Sifter.Query.Parser (Sifter v0.2.0)

View Source

The Parser transforms tokens from Sifter.Query.Lexer into structured Sifter.AST nodes.

This parser implements a recursive descent parser with operator precedence parsing (Pratt parsing) to handle complex boolean expressions, field predicates, and set operations in the Sifter query language.

Features

  • Operator precedence: Handles correct precedence with AND (precedence 20) binding tighter than OR (precedence 10)
  • Boolean logic: Supports AND, OR, and NOT operators with proper associativity
  • Field predicates: Parses field-based comparisons with various operators (:, <, <=, >, >=)
  • Set operations: Handles IN, NOT IN, and ALL operations with list validation
  • Wildcard support: Processes prefix/suffix wildcards (field:prefix*, field:*suffix) for equality operations
  • Grouping: Supports parentheses for explicit precedence control
  • Full-text search: Handles bare terms as full-text search expressions

Parser Architecture

The parser uses a two-phase approach:

  1. Prefix parsing: Handles terms that can appear at the start of expressions (NOT, parentheses, field predicates, bare terms)
  2. Infix parsing: Manages binary operators (AND, OR) with precedence climbing

Precedence Rules

From highest to lowest precedence:

  1. NOT prefix operator (binds to the immediately following term)
  2. AND connector (precedence 20, left-associative)
  3. OR connector (precedence 10, left-associative)

Wildcard Processing

For equality operations (: operator), the parser automatically converts wildcard patterns:

  • field:prefix*%AST.Cmp{op: :starts_with, value: "prefix"}
  • field:*suffix%AST.Cmp{op: :ends_with, value: "suffix"}
  • field:"*literal*"%AST.Cmp{op: :eq, value: "*literal*"} (quoted wildcards are literals)

□ □ □ □ □

Problem details -
Using the Sifter.Query.Parser page, answer these questions.
1. Which module's tokens does the parser transform into Sifter.AST nodes?
2. What precedence numbers do AND and OR have?
3. How are wildcards treated when they are quoted?

□ □ □ □ □

Ru3Si [P4/mmm]; derived from the RPA on the volume (on r2SCAN's orbitals); density by the RPA: 10.47 g/cm³
BaSrCrRuO₆ [P6₃mc, no. 186]; r²SCAN; density: 6.14 g/cm³; cohesive energy: 5.47 eV/atom
Zn₂ZrS₄ [P3m1, no. 156]; r2SCAN+rVV10; formation energy: -1.30 eV/atom
TiTcO₄ [I4̄m2, no. 119]; a test of r2SCAN+U's magnetic order (no splitting calculated) (remark: not an altermagnet); mean altermagnetic splitting in HSE06: 0.000 eV
Co₂ZrSi [Fm3̄m, no. 225]; r²SCAN; magnetic moment: 0.50 μB/atom
NiPdF₄ [P1̄, no. 2]; r2SCAN+U; density: 5.28 g/cm³; energy above competing phases: 87 meV/atom
Mo₅O₁₄ [P2/m, no. 10]; r2SCAN+U; volume: 15.0 Å³/atom
Ruddlesden-Popper Sr₂HfO₄ [I4/mmm, no. 139]; r²SCAN; density: 6.51 g/cm³; energy above competing phases: 25 meV/atom; cohesive energy: 6.48 eV/atom
Co₂VSi [P6₃/mmc, no. 194]; r²SCAN (remark: the magnetic order is undecided); largest atomic moment: 0.49 μB; magnetisation: 0.00 T; size of the spin polarisation at Fermi level: 0.00 %; lead of parallel spins over the best other order: -3 meV per magnetic atom
LiMn₅Te₆ [P3̄1m, no. 162]; r²SCAN; density: 6.01 g/cm³; energy above competing phases: 50 meV/atom; cohesive energy: 3.22 eV/atom; states at Fermi level: 0.47 per eV per atom
Ta₂S₅ [C2/m, no. 12]; r²SCAN; formation energy: -1.05 eV/atom
PbAl₂O₄ [Ama2, no. 40]; r²SCAN; formation energy: -2.71 eV/atom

Calculated properties

Formula, Symmetry, System, Theory, Remark, Formation energy [eV]
Cd6HgTe7, R3m, "neutral Cd vacancy (site 5 of 6), 42-atom cell, from the pure elements", vdW-DF-cx, doubtful: it includes the strain energy of another functional's geometry, 2.41
Ga2 Mg1 O6 Sn1, P-3m1, "neutral Mg-on-Ga antisite defect, 40-atom cell, μi = μi(pure element)", hybrid DFT (HSE06), doubtful: it includes the strain energy of another functional's geometry, 1.00
Hf2 Ni9 Pd1, P4/mmm, "neutral vacancy on the Ni sublattice (site 3 of 4), 48-atom cell, μi = μi(pure element)", DFT (r2SCAN), -, 1.48
Ge1 Li1 Lu1 Ni1, F-43m, "neutral vacancy on the Lu sublattice, 32-atom cell, μi = μi(pure element)", DFT (r2SCAN), doubtful, 0.44
Ca4 Ga3 Mg1, P4/mmm, "neutral vacancy on the Ga sublattice (site 2 of 3), 32-atom cell, μi = μi(pure element)", hybrid DFT (HSE06), doubtful: it includes the strain energy of another functional's geometry, 1.59
Hf5 S6 Se2 Te2, Cm, "neutral vacancy on the S sublattice (site 3 of 6), 30-atom cell, μi = μi(pure element)", r²SCAN+D3(BJ), -, 4.55
Au3 Ga2 Y1, P-1, "neutral Y-on-Au antisite defect (next to 3 Au, 5 Ga and 2 Y), 24-atom cell, μi = μi(pure element)", DFT-LDA, doubtful: it includes the strain energy of another functional's geometry, -0.20
Ba2 O13 Zr6, C2/m, "neutral Li in an interstitial position, 42-atom cell, μi = μi(pure element)", SevenNet-0 (machine-learned potential), doubtful: it relaxed to a cell whose proportions differ from the given one's by over 8%, 0.83
Hf3 S2 Se8 Ti2, P3m1, "neutral vacancy on the Ti sublattice (next to 6 Se), 45-atom cell, μi = μi(pure element)", HSE06+D3(BJ), doubtful: it includes the strain energy of another functional's geometry, 5.29
SnGe5Si2, Pm, "neutral Si-on-Sn antisite, 32-atom cell, from the pure elements", PET-MAD-S 1.6 (machine-learned potential), -, -0.32
Ca1 Cu1 Ge2 Pt1, I-4m2, "neutral vacancy on the Ge sublattice, 25-atom cell, μi = μi(pure element)", hybrid DFT (HSE06), doubtful: it includes the strain energy of another functional's geometry, 1.45
Mo1 Ta1 W2, Imm2, "neutral W-on-Mo antisite defect, 36-atom cell, μi = μi(pure element)", DFT (r2SCAN), -, 0.04
Au2 Ba4 O8 Sr1, I4/mmm, "neutral native Sr interstitial, 30-atom cell, μi = μi(pure element)", DFT (r2SCAN), doubtful, 0.02
Hf3 Se4 Te2, C2/m, "neutral vacancy on the Hf sublattice (next to 3 Se and 3 Te), 27-atom cell, μi = μi(pure element)", rVV10, -, 4.21
Al1 Pt7, Fm-3m, "neutral vacancy on the Al sublattice, 32-atom supercell, Al-rich conditions", DFT (PBEsol), doubtful, 3.01
In1 N7 Sc5 Y1, R3m, "neutral vacancy on the Sc sublattice (site 4 of 5), 42-atom cell, μi = μi(pure element)", DFT (PBEsol), doubtful, 9.73
YZr2Cu9, R-3m, "neutral Y-on-Zr antisite, 36-atom cell, from the pure elements", AM05, doubtful: it includes the strain energy of another functional's geometry, -0.10
B1 Nb1 Se1, R-3m, "neutral vacancy on the Se sublattice, 24-atom cell, μi = μi(pure element)", r²SCAN+D3(BJ), -, 2.58
As3 Ni4 Y2 Zn1, P-4m2, "neutral native Ni interstitial, 30-atom cell, μi = μi(pure element)", DFT-LDA, doubtful: it includes the strain energy of another functional's geometry, 1.40
As3 S1 Sc8 Te4, R-3m, "neutral H in an interstitial position, 32-atom cell, μi = μi(pure element)", r²SCAN+SOC, -, 0.51
Cu1 Mg2 Pt5, I4/mmm, "neutral Cu-on-Mg antisite defect, 32-atom cell, μi = μi(pure element)", DFT (r2SCAN), -, 1.86
Cu1 Ni1 Zr4, P4/mcc, "neutral Cu-on-Zr antisite defect, 24-atom cell, μi = μi(pure element)", BEEF-vdW, doubtful: it includes the strain energy of another functional's geometry, 0.57
Sc3Ni8Sn, Cm, "neutral Sc-on-Ni antisite (site 2 of 4), 36-atom cell, from the pure elements", SCAN+rVV10, doubtful: it includes the strain energy of another functional's geometry, 1.12
Mo2 Ta1 Ti2, R-3m, "neutral Ta-on-Ti antisite defect, 35-atom cell, μi = μi(pure element)", r²SCAN+rVV10, -, 0.00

| Compound | Symmetry | Case | Theory | Surface energy γ [J m-2] |
|---|---|---|---|---|
| Li3AuS2 | #72 | (010) facet | r²SCAN | 0.59 |
| Au2GeO3 | #36 | (110) facet | r²SCAN | 0.50 |
| CsK(ClO4)2 | #166 | (10-11) facet | r²SCAN | 0.20 |
| ilmenite-type CaSnO3 | - | (01-12) facet | r²SCAN | 1.14 |
| Fe6CoGe | #166 | (11-20) facet | r²SCAN | 2.17 |
| Ba2S | #129 | (110) facet | r²SCAN | 0.33 |
| Gd3CdAlS7 | #173 | (20-21) facet | r²SCAN | 0.65 |
| Ag2In2TeSe3 | #5 | (11-1) facet | r2SCAN+rVV10 | 0.43 |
We ran PBEsol on ScCu2InO4 in C2/m (+2% uniaxial strain along [001]) and found that its mean transverse strain is -0.486 %.
When Hf2Cr3Si in P63/mmc is calculated with PBE, the volume is 15 Å³ per atom.
When a two-dimensional (2D) nanosheet of Al2PBr is calculated with rSCAN, the ionization energy is 5.0 eV.
When GaAlN2 in Cm (Cm order with 44% unlike pairs) is calculated with PBEsol, the formation energy is -1.1 eV per atom.
We ran MEAM (force field) on L11 NiCu in R-3m (+3% uniaxial strain along [0001], other dimensions held) and found that its energy relative to the unstrained cell is 9.175 meV/atom and its uniaxial stress, positive in tension is 8.319 GPa.
We ran GFN1-xTB (tight binding) on ordered Ge0.125Si0.875 in P-43m (-2.4% (001) biaxial strain) and found that its volume is 22 Å³ per atom.
When ordered Sn0.5Ge0.25Si0.25O2 in Cmmm (-0.5% (010) biaxial strain) is calculated with PBEsol, the static dielectric constant is 13.
We ran PBE+D3(BJ) on a two-dimensional (2D) nanosheet of Sb2SSeI2 and found that its theoretical smallest direct gap is 1.757 eV.
We ran LAK on VTi3Si2Ge2 in Pm (+2.4% biaxial strain in the (010) plane, other dimensions held) and found that its density of states within about 0.2 eV of the Fermi level is 0.504 states/eV per atom.
When CsRb2NiF5 in P4/mbm is calculated with PBE+U, the magnetic moment is 0.2 μB per atom.
We ran PBE on Cr4NdC in Cmmm and found that its volume is 14 Å³ per atom.
We ran revTPSS on Sn8AuPd in C222 (remark: doubtful) and found that its density of states within about 0.2 eV of the Fermi level is 0.437 states/eV per atom.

Calculated properties

| compound | space group | method | result |
|---|---|---|---|
| AuPt2Zn6 | C2/m | r²SCAN | ΔE_f -0.37 eV per atom |
| CuMnPdPt | F-43m | r²SCAN | ΔE_f -0.41 eV per atom |
| Mg4Cu2In5 | P2/m | r²SCAN | density of states at the Fermi level 0.32 per eV per atom |
| Br4IK | I4/mcm | r2SCAN+rVV10 shifted to the HSE06 gap | zero-frequency electronic refractive index 2.34; optical permittivity ε_opt 5.50; refractive index at 589 nm 2.74; optical anisotropy Δn in the long-wavelength limit 0.452; optical anisotropy Δn (589 nm) 0.684; threshold energy for direct absorption of 1 per micrometer 2.66 eV |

lead ferrotantalate [Fm-3m, No. 225], uniaxially strained by +1% along [111] / r2SCAN (remark: not the ground state) / largest spin moment on one atom: 3.966 μB / energy relative to the unstrained cell: 0.962 meV/atom / uniaxial stress, positive in tension: 2.335 GPa [experiment: unstrained Pb2FeTaO6 (alloy, R3m): ordered moment 3.08 μB (for Fe, 10 K, neutron powder diffraction)]
AgFeCrF6 [P42nm, No. 102] / PBE+U / largest spin moment on one atom: 3.790 μB
RbMn3As5O19 [Cm, No. 8] / PBE+U / largest spin moment on one atom: 3.240 μB
CaAlVO5 [P3121, No. 152] / r2SCAN / largest spin moment on one atom: 0.000 μB
RbNaFeO2 [C2/c, No. 15] / r2SCAN / largest spin moment on one atom: 3.550 μB
Bi2Fe2Ni2O9 [P21/c] / r2SCAN / largest spin moment on one atom: 4.040 μB
Bi2CoAlO6 [Pmm2, No. 25], (001) biaxial strain, ε = -0.8% / rev-vdW-DF2 (remark: not the ground state) / largest spin moment on one atom: 2.817 μB / energy relative to the unstrained cell: 1.403 meV/atom / mean in-plane stress, positive in tension: -2.075 GPa
RbFeGe3O8 [C2] / r2SCAN / largest spin moment on one atom: 4.050 μB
Simulation summary

compound  space group  case  theory  remark  γ_surf [J m⁻²]
MgPtBe2  Cmcm  (021) surface  DFT-PBEsol  -  1.37
orthorhombic Pt3Zn2Ga  Pmmm, #47  (201) face  r2SCAN+rVV10  -  1.59
spinel CuCr2Te4  -  (210) face  DFT (r2SCAN)  -  0.63
cubic ZnIn6As4Se4  F-43m, #216  (100) face  r2SCAN+rVV10  may be polar  0.82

First-principles data

Calculations on the reaction B-O + HCl → B-Cl + H-O of one molecule with one B-O bond in B- and P-doped silica glass with B:P:Si = 3:2:14 (simulated as Si₂₈B₆P₄O₇₅) (at one 1.37 Å bond picked for a low transition state, with the attacked B bonded to 3 O, and the leaving O to 1 B and 1 Si at an angle of 127° to the bond, in the product) with r²SCAN+rVV10 (remark: the glass is a bond-switching model; the attacked bond doesn't fully break) yield a B–O distance (attacked atom to leaving atom) of 1.69 Å, a B–Cl distance (attacked atom to the molecule's Cl) of 1.85 Å, a distance d(Cl–H) between the molecule's Cl and the H being transferred of 3.08 Å and a distance between the leaving-group oxygen and the transferring hydrogen of 0.99 Å.

Calculations on the reaction B-O + H2O → B-OH + H-O of one molecule with one B-O bond in borosilicate glass with a 4:15 molar ratio of boron to silicon (model composition Si₃₀B₈O₇₂) (precursor complex for attack on B bonded to 3 O at one representative 1.36 Å bond, leaving O bonded to 1 B and 1 Si, 125° bond angle at that O) with r²SCAN+rVV10 (remark: the glass is a bond-switching model) yield a B–O distance (attacked atom to leaving atom) of 1.40 Å, a B–O distance (attacked atom to the molecule's O) of 1.76 Å, a distance d(O–H) between the molecule's O and the H being transferred of 0.98 Å and a distance between the leaving-group oxygen and the transferring hydrogen of 2.52 Å.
Computed values

Q: What does transition-state theory on rev-vdW-DF2//r2SCAN+rVV10 (no better than guessing on published processes) give for the initial uptake of (ethylcyclopentadienyl)(pyrrolyl)ruthenium after the inhibitor bis(dimethylamino)dimethylsilane (100 Pa; a layer with a one-molecule gap in each cell wherever it stays) on bare Ru(0001) vs. a-SiO2 (4.1 OH/nm²) (precursor partial pressure 10 Pa) (remark: this method missed its lab check on sticking probabilities; first steps on ideal surfaces, not a film's selectivity; one patch of a glass that a learned potential made; the slab has a lower form; this approach missed its lab check on selectivity; uptake on Ru(0001) is rough; uptake on SiO2 is rough)?
A: The decadic logarithm of the uptake rate ratio r(Ru(0001))/r(SiO2) at 250 °C is 6.1.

Calculations on Al22Mg7O40 [Cm] with r2SCAN yield a K0 of 203 GPa.

With r2SCAN, we obtain for ScLiSe2 [R-3m] a V/N of 20.6 Å^3/atom.

Calculations on ZrCu4Te4 (101) [I-42m] with r2SCAN+rVV10 (remark: may be polar) yield a surface energy of 0.68 J m-2.

Calculations on SnMnZnO4 (100) [P4_122] with r2SCAN+U yield a surface energy of 1.31 J m-2.

With r2SCAN, we obtain for In2Fe5Si [I4/mmm] a calculated Eg of 0.00 eV.

With HSE06, we obtain for Bi2CaO4 [C2/m] an E_f of -1.67 eV atom⁻¹.

With the study of a defect (r2SCAN+rVV10, against HSE06's band edges), we obtain for a Li interstitial (Li_i) in alacranite (As8S9) a defect formation energy E_f (EF at midgap, most favorable chemical potentials) of 0.72 eV and a formation energy of the interstitial with the Fermi level at midgap, referenced to the pure element of -1.61 eV.

Calculations on Ag16Mg7SnO32 [I-4] with r2SCAN yield a total magnetic moment per atom of 0.00 μB/atom.

Calculations on Sr2Pd3Sb2As [Immm] with r2SCAN yield a calculated Eg of 0.00 eV.

Experiment gives CaCN2 (R-3m) a density of 2.29 g/cm³ (trigonal, 293 K). Calculations on CaCN2 [R-3m] with r2SCAN yield a density of 2.30 g/cc, an E_compound − E_competing phases of -453 meV per atom and a cohesion energy of 5.84 eV atom⁻¹.

Calculations on Sn5La12S28 [P1] with the study of doping limits (r2SCAN+rVV10, against HSE06's band edges) yield an n-type doping limit (E_CBM − EF) of 0.42 eV and a p-type doping limit above the VBM of 1.01 eV.

Calculations on CoSc2Si2 [C2/m] with PBEsol yield a V/N of 15.7 Å^3/atom.

In the lab, TeO2 (P41212) shows a cohesive energy of 241.8 kcal/mol, or 3.495 eV per atom. In the lab, TeO2 (α (paratellurite), P41212) shows a density of 6 g/cm³ (single crystal). With r2SCAN, we obtain for γ-TeO2 [P2_12_12_1] a density of 5.58 g/cc, an E_compound − E_competing phases of -64 meV per atom and a cohesion energy of 3.71 eV atom⁻¹.

With r2SCAN+U, we obtain for Mn2As2O7 [C2/m] a site magnetic moment (max.) of 4.24 μB, a saturation magnetic polarisation Js of 0.00 T and a lowest energy among non-FM spin configurations, referenced to FM of -5 meV per magnetic atom.

With r2SCAN, we obtain for CoBaSi2 [Cmcm] a site magnetic moment (max.) of 1.36 μB, a saturation magnetic polarisation Js of 0.00 T, a spin polarization ratio at the Fermi energy (absolute value) of 0.00 % and a lowest energy among non-FM spin configurations, referenced to FM of -36 meV per magnetic atom.

With HSE06, we obtain for TiGdSbO6 [Pna2_1] a calculated smallest direct band-gap energy Eg,dir of 4.51 eV.

Calculations on RhBi24Sb7Se48 [Cm] with r2SCAN+rVV10 yield a V/N of 29.1 Å^3/atom.

Calculations on Mo7IrSe16 [P1] with r2SCAN+rVV10 yield a V/N of 20.8 Å^3/atom.

Calculations on Ir5VSc2B2 [P4/mbm] with r2SCAN yield a total magnetic moment per atom of 0.00 μB/atom.

Calculations on GaInZnO4 [R3m] with r2SCAN yield an E_f of -1.88 eV atom⁻¹.

With the RPA on parting layers (on PBEsol's orbitals, with r2SCAN+D4's spacing and relaxation), we obtain for GeAsSe [Pnna] a RPA exfoliation energy of 17.6 meV/Å².

Calculations on kesterite ZnAg2SiSe4 with r2SCAN+rVV10 yield a proportion of the equilibrium crystal habit covered by {001} faces of 0.0 %.

With r2SCAN+rVV10, we obtain for HgAg2Ca2 [C2/m] a V/N of 23.9 Å^3/atom.

With r2SCAN+rVV10, we obtain for BiLaBa2O6 [C2/m] an E_f of -2.67 eV atom⁻¹.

[r2SCAN meta-GGA] N₈Sc₇Zr (Fm3̄m, #225): mean atomic volume = 11.4 Å^3/atom
[r2SCAN meta-GGA] GeOs (P2₁3, #198): mean atomic volume = 14.7 Å^3/atom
DFT results

With HSE06 on r2SCAN geometries, we obtain for a Zn atom (bonded to 4 O at 1.91 to 2.06 Å) in amorphous In-Zn-O with In:Zn = 1:3 (defect-free, melt-quenched sample 3) (remark: such values missed their lab check; a learned potential made the glass) a quadrupole coupling C_Q of ⁶⁷Zn of 19.0 MHz. With DFT (r2SCAN), we obtain for ZrO2 with the monoclinic P21/c structure and 6.25% cationic substitution by Ge (epitaxial constraint: polar phase (111), biaxial strain +3%, orientation of lowest energy for this phase, 1 SQS, Zr30Ge2O64) (remark: not checked against measurements) a mean static permittivity (at fixed strain) of 21.8, a static permittivity normal to the film (at fixed strain, with its long axis at about 55° to the film's normal, its twofold axis at about 55° to the film's normal and the normal within its obtuse angle) of 21.4, a mean optical permittivity of 4.93, a lowest principal static permittivity (at fixed strain) of 17.6, a middle principal static permittivity (at fixed strain) of 22.6 and a highest principal static permittivity (at fixed strain) of 25.2. With hybrid DFT (HSE06), we obtain for a complex of a carbon-for-silicon substitution and a missing nitrogen atom (C(Si)–v(N)) in β-N4Si3 (charge 0, spin 1/2, on the N site with 3 Si at a mean 1.73 Å, about Cs symmetry, nucleus: Si with 4 N at 1.72 to 1.78 Å, 2.83 Å from the atom with the most spin, mean of 2 alike) a net spin on the atom (in its Voronoi cell) of 0.012 electrons, a net s spin on the atom (in its PAW sphere) of 0.002 electrons, a net p spin on the atom (in its PAW sphere) of 0.003 electrons and a net d spin on the atom (in its PAW sphere) of 0.002 electrons. With rev-vdW-DF2//r2SCAN+rVV10, we obtain for AlMe3 adsorbed on hydroxylated anatase TiO2(001), with 4.7 terminal OH per nm² (molecularly adsorbed at 0.78 per nm²) (remark: not checked against measurements; the real surface's reconstruction is left out; at best metastable, as a reacted form is lower in r2SCAN+rVV10) an adsorption energy (against half a free Al2Me6 molecule) of -0.72 eV. With TASK on r2SCAN geometries, we obtain for Nb-doped SnO2 (P42/mnm, 2.08% of Sn sites substituted, 5.7×10²⁰ cm⁻³) (non-SOC calculation, ordered array of neutral impurities, host at its undoped r2SCAN lattice constants) (remark: not checked against measurements; dopant states pin the Fermi level, so the carrier count is an estimate) a Fermi level above the conduction band edge of 0.656 eV. Calculations on the gas-phase dissociative electron attachment e⁻ + TiCl3(OEt) → TiCl3 + OEt⁻ with PBE0-D3(BJ)//ωB97X-D3(BJ) (remark: not checked against measurements) yield a thermochemical threshold energy at 0 K of 2.43 eV. Calculations on CrO2Cl2 adsorbed on α-cristobalite SiO2(101) with 4.9 single silanols per nm² (coverage 0.61 per nm², intact) with HSE06-D3//r2SCAN+rVV10 (remark: the same calculation in r2SCAN+rVV10 missed its lab check) yield an adsorption energy (negative if bound) of -0.54 eV. With RPBE//rev-vdW-DF2, we obtain for the elementary step NH3(ads) + I(ads) → NH2(ads) + HI(ads) on the Si-terminated (111) surface of NiSi2 (remark: a lower minimum lies just before the saddle; the top lies below the separated reactants or products) an activation barrier from the separately adsorbed reactants of 1.04 eV.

Simulation summary

Crystal; Space group; Theory; Remark; Result
monoclinic HfTi2PtS8; C2/m; r²SCAN; -; "direction-averaged hole mass mh (harmonic mean) 0.586 mₑ; shear modulus (VRH average) 29.93 GPa; VRH Young's modulus 74.72 GPa; VRH Poisson's ratio 0.248; speed of sound (longitudinal, polycrystalline) 4.274 km/s"
LiSnP; P3m1; r²SCAN; -; direction-averaged hole mass mh (harmonic mean) 0.441 mₑ
LiYTe2; I41/amd; TASK; -; direction-averaged hole mass mh (harmonic mean) 0.395 mₑ
rhombohedral SrGeF; R-3m; r²SCAN; -; direction-averaged hole mass mh (harmonic mean) 0.867 mₑ
trigonal MoZnInF6; P312; r2SCAN+rVV10; -; "direction-averaged hole mass mh (harmonic mean) 2.779 mₑ; largest atomic spin magnetic moment 1.987 Bohr magnetons"
rhombohedral Mg2HgZn2S5; R3m; r²SCAN; -; direction-averaged hole mass mh (harmonic mean) 0.534 mₑ
orthorhombic lutetium niobate (LuNbO4); Pban; GGA-PBEsol; doubtful; direction-averaged hole mass mh (harmonic mean) 1.787 mₑ
ZrSn2S6; R-3; rVV10; doubtful: the gap is so narrow that the bands may be inverted; direction-averaged hole mass mh (harmonic mean) 0.482 mₑ
rhombohedral RbScO2; R-3m; LAK; doubtful; direction-averaged hole mass mh (harmonic mean) 1.404 mₑ
monoclinic Ba2CN2Cl2; C2/m; r²SCAN; doubtful; direction-averaged hole mass mh (harmonic mean) 5.991 mₑ
Cd2Si2P3As; C2; GGA-PBEsol; -; "direction-averaged hole mass mh (harmonic mean) 0.223 mₑ; shear modulus (VRH average) 38.19 GPa; VRH Young's modulus 98.59 GPa; highest Gamma-point phonon wavenumber of the calculated cell 472.9 1/cm; VRH Poisson's ratio 0.291; speed of sound (longitudinal, polycrystalline) 5.473 km/s"
rhombohedral Na2PbHgCl6; R3; LDA; -; direction-averaged hole mass mh (harmonic mean) 1.408 mₑ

Simulation summary

## rock-salt PuAs
DFT (PBEsol) results
N(E) within ~0.2 eV of EF: 3.594 states/eV per atom
average Fermi velocity: 0.741 10⁵ m/s
spin polarization near EF: 97.07 %
largest local magnetic moment (spin contribution): 4.903 Bohr magnetons
expt.: ordered moment 0.75 μB (for Pu, at a low temperature, by neutron diffraction, on a single crystal)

□ □ □ □ □

Response to this task -
1. Sifter.Query.Lexer
2. AND has precedence 20, and OR has precedence 10.
3. They are treated as literals.